- **YOUR TASK**
Check every line of the entries below for "moment", and copy the lines that have it.

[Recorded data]
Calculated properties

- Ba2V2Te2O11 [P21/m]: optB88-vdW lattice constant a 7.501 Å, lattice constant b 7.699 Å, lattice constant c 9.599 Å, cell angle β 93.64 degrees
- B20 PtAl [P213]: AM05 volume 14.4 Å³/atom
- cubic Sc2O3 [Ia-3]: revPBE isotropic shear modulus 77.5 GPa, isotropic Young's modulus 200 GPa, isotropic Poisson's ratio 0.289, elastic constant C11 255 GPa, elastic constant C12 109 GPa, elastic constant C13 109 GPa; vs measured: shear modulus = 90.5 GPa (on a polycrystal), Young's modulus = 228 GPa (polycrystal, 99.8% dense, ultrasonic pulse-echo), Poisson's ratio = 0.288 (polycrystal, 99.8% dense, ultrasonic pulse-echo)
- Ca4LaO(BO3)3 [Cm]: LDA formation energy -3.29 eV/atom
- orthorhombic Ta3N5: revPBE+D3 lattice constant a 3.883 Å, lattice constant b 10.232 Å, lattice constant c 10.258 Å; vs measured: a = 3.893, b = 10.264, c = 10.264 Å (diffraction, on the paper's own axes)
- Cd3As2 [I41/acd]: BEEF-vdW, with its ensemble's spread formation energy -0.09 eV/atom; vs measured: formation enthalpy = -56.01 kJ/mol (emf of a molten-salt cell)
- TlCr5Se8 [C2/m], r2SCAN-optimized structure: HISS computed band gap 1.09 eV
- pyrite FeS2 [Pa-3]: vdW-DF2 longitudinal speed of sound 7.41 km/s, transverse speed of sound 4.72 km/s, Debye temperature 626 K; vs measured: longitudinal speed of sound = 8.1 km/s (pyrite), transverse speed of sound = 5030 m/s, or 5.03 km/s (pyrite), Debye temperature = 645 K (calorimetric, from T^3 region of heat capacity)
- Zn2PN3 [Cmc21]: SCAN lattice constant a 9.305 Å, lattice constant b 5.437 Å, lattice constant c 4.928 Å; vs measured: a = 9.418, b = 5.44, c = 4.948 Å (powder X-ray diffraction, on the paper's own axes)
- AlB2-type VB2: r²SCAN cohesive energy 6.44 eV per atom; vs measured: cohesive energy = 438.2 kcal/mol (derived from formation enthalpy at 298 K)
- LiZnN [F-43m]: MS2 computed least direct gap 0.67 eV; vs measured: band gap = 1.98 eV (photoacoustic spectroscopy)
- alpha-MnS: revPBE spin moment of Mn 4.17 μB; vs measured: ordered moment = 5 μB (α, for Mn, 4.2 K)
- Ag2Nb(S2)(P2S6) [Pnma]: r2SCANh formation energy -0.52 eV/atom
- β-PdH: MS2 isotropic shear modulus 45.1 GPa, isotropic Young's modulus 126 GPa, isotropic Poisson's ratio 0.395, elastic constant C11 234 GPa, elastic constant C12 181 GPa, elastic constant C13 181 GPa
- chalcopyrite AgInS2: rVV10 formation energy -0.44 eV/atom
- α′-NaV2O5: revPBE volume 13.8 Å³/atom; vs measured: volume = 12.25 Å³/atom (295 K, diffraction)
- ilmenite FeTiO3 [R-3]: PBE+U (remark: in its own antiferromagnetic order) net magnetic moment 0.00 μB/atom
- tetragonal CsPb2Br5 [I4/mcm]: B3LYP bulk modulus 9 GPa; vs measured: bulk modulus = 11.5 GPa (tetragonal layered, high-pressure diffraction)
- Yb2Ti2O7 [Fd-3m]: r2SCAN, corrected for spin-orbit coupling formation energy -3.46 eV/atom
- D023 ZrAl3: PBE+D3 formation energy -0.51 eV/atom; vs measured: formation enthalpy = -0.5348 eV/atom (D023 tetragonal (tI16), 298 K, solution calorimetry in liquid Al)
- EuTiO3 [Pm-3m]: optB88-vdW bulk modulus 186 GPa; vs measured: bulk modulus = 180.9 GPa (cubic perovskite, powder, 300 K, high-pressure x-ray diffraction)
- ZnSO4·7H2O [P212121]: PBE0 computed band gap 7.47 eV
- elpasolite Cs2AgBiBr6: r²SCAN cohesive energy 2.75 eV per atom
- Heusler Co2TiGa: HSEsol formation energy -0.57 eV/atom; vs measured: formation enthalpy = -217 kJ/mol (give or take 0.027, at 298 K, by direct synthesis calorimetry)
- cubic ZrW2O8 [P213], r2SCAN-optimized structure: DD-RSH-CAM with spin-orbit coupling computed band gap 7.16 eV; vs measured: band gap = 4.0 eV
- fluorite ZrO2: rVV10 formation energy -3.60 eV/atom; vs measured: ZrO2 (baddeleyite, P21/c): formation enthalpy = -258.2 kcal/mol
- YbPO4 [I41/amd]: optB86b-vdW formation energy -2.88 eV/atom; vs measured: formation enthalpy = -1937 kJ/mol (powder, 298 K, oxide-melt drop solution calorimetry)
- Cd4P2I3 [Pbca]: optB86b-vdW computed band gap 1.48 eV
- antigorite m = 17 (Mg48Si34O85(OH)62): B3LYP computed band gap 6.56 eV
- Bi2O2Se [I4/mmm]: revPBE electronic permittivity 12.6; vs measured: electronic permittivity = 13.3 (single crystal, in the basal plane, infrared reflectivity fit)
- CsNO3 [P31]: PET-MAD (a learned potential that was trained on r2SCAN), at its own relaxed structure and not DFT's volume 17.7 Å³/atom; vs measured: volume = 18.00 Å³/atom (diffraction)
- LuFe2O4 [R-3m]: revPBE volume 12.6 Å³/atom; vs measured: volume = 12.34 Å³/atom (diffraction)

- **WRITTEN RESPONSE**
- alpha-MnS: revPBE spin moment of Mn 4.17 μB; vs measured: ordered moment = 5 μB (α, for Mn, 4.2 K)
- ilmenite FeTiO3 [R-3]: PBE+U (remark: in its own antiferromagnetic order) net magnetic moment 0.00 μB/atom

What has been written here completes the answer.